The problem: Please use the SuperTokens monitoring guide to answer: which status code from the /hello endpoint shows that the service is healthy and the database is accessible?

Skip to main content
Proper monitoring ensures your SuperTokens deployment remains healthy, performant, and secure. This guide covers health checks, logging, metrics, and observability.

Health Checks

Basic Health Check

SuperTokens provides a /hello endpoint for basic health verification:
curl http://localhost:3567/hello
Expected response:
Hello
Status codes:
  • 200 OK - Service is healthy and database is accessible
  • 500 Internal Server Error - Service or database issue

Docker Health Check

Configure health checks in Docker Compose:
supertokens:
  image: supertokens/supertokens-postgresql
  healthcheck:
    test: >
      bash -c 'exec 3<>/dev/tcp/127.0.0.1/3567 &&
      echo -e "GET /hello HTTP/1.1\r\nhost: 127.0.0.1:3567\r\nConnection: close\r\n\r\n" >&3 &&
      cat <&3 | grep "Hello"'
    interval: 10s
    timeout: 5s
    retries: 5
    start_period: 30s
Or using curl:
healthcheck:
  test: ["CMD", "curl", "-f", "http://localhost:3567/hello"]
  interval: 30s
  timeout: 10s
  retries: 3
  start_period: 40s

Kubernetes Probes

apiVersion: v1
kind: Pod
metadata:
  name: supertokens
spec:
  containers:
  - name: supertokens
    image: supertokens/supertokens-postgresql
    livenessProbe:
      httpGet:
        path: /hello
        port: 3567
      initialDelaySeconds: 30
      periodSeconds: 10
      timeoutSeconds: 5
      failureThreshold: 3
    readinessProbe:
      httpGet:
        path: /hello
        port: 3567
      initialDelaySeconds: 10
      periodSeconds: 5
      timeoutSeconds: 3
      failureThreshold: 3

Advanced Health Monitoring

Create a comprehensive health check script:
#!/bin/bash
# health-check.sh

SUPERTOKENS_URL="http://localhost:3567"
API_KEY="your_api_key"

# Test /hello endpoint
if ! curl -f -s "${SUPERTOKENS_URL}/hello" > /dev/null; then
    echo "CRITICAL: /hello endpoint failed"
    exit 2
fi

# Test response time
RESPONSE_TIME=$(curl -o /dev/null -s -w '%{time_total}' "${SUPERTOKENS_URL}/hello")
if (( $(echo "$RESPONSE_TIME > 1.0" | bc -l) )); then
    echo "WARNING: Slow response time: ${RESPONSE_TIME}s"
    exit 1
fi

echo "OK: SuperTokens is healthy (${RESPONSE_TIME}s)"
exit 0

Logging

Log Configuration

Configure logging in config.yaml:
# Log level: DEBUG, INFO, WARN, ERROR, NONE
log_level: INFO

# Log file paths
info_log_path: /var/log/supertokens/info.log
error_log_path: /var/log/supertokens/error.log

Log Levels

  • DEBUG: Detailed debugging information (verbose)

Data block:

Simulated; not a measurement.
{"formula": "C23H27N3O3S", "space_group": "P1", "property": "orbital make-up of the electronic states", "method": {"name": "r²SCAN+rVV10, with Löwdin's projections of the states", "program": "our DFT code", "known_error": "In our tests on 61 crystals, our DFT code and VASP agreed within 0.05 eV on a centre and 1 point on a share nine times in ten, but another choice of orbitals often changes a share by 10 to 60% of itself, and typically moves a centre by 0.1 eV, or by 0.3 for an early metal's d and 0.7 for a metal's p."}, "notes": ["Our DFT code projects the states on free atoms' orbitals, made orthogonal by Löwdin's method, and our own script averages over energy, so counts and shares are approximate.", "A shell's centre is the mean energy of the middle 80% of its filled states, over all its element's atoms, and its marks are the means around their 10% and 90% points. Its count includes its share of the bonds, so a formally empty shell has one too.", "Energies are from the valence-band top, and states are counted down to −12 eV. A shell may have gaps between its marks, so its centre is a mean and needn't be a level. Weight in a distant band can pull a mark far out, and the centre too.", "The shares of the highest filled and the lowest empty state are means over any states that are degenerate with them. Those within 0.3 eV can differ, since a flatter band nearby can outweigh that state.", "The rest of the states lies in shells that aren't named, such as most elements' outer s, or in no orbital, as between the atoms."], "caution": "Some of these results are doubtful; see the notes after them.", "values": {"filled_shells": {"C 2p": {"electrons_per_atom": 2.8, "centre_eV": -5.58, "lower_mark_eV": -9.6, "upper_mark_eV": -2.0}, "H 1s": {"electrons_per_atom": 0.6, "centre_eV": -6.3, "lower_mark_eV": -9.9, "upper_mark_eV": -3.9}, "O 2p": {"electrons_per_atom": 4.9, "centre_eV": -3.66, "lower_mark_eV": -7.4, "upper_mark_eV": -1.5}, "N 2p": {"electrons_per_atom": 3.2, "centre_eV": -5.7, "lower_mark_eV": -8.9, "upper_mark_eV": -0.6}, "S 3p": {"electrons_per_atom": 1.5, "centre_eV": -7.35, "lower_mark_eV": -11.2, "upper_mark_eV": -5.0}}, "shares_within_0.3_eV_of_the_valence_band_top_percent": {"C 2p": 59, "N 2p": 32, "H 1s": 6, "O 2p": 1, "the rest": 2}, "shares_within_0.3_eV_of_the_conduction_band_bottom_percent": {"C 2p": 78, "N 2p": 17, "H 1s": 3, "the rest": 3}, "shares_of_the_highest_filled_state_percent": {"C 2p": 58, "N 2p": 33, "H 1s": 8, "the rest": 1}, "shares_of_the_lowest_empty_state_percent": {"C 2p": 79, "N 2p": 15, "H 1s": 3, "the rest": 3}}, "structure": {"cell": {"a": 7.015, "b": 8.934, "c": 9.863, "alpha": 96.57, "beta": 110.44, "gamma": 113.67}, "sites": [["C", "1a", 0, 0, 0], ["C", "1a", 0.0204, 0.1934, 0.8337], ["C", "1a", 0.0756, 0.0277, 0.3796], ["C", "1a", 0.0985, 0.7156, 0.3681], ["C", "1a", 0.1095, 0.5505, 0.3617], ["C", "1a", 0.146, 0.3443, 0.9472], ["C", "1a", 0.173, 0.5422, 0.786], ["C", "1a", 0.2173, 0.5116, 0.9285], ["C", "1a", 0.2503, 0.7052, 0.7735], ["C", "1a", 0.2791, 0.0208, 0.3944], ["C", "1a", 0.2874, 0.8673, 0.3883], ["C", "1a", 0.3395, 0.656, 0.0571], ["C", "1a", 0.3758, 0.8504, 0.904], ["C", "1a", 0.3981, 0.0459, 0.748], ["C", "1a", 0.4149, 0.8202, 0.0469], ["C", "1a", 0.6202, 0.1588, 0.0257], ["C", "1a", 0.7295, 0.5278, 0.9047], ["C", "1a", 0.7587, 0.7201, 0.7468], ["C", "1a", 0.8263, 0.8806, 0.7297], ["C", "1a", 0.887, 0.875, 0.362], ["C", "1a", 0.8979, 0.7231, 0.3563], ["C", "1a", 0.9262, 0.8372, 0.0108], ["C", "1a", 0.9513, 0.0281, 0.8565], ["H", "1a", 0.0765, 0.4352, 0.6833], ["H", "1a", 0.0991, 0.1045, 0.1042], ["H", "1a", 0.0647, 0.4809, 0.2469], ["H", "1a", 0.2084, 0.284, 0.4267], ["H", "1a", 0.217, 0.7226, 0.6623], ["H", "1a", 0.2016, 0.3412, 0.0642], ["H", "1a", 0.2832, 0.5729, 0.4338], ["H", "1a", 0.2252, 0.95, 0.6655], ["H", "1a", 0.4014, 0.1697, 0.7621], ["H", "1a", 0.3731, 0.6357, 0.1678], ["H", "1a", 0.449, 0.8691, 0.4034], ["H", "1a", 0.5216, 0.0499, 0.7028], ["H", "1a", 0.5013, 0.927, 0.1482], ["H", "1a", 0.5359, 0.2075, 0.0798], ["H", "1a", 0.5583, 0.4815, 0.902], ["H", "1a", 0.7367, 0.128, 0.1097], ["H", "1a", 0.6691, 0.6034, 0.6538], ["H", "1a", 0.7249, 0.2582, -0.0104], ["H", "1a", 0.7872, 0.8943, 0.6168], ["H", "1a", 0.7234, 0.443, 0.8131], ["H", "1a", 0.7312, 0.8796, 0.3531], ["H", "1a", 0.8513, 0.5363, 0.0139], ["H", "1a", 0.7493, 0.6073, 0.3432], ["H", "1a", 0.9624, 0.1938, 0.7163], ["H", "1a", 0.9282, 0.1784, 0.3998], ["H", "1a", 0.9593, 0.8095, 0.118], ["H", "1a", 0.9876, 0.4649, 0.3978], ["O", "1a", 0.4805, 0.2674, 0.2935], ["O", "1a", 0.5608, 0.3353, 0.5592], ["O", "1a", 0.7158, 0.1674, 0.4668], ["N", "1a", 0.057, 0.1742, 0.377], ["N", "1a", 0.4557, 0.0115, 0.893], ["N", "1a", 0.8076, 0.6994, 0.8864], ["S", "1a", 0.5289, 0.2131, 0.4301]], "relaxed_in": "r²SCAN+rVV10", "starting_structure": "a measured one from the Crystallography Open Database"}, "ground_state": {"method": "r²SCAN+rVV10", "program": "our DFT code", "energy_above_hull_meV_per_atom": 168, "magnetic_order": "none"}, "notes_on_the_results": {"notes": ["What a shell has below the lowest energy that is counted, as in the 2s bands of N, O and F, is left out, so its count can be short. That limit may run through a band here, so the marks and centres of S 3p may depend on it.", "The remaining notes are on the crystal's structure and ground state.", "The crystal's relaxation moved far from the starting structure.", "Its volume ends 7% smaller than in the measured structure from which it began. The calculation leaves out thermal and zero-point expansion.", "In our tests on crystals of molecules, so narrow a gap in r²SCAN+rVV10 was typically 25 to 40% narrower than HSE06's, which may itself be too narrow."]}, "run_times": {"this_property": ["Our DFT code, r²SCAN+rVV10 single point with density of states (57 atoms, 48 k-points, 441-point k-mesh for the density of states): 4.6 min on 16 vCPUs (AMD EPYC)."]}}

Response area: 200 OK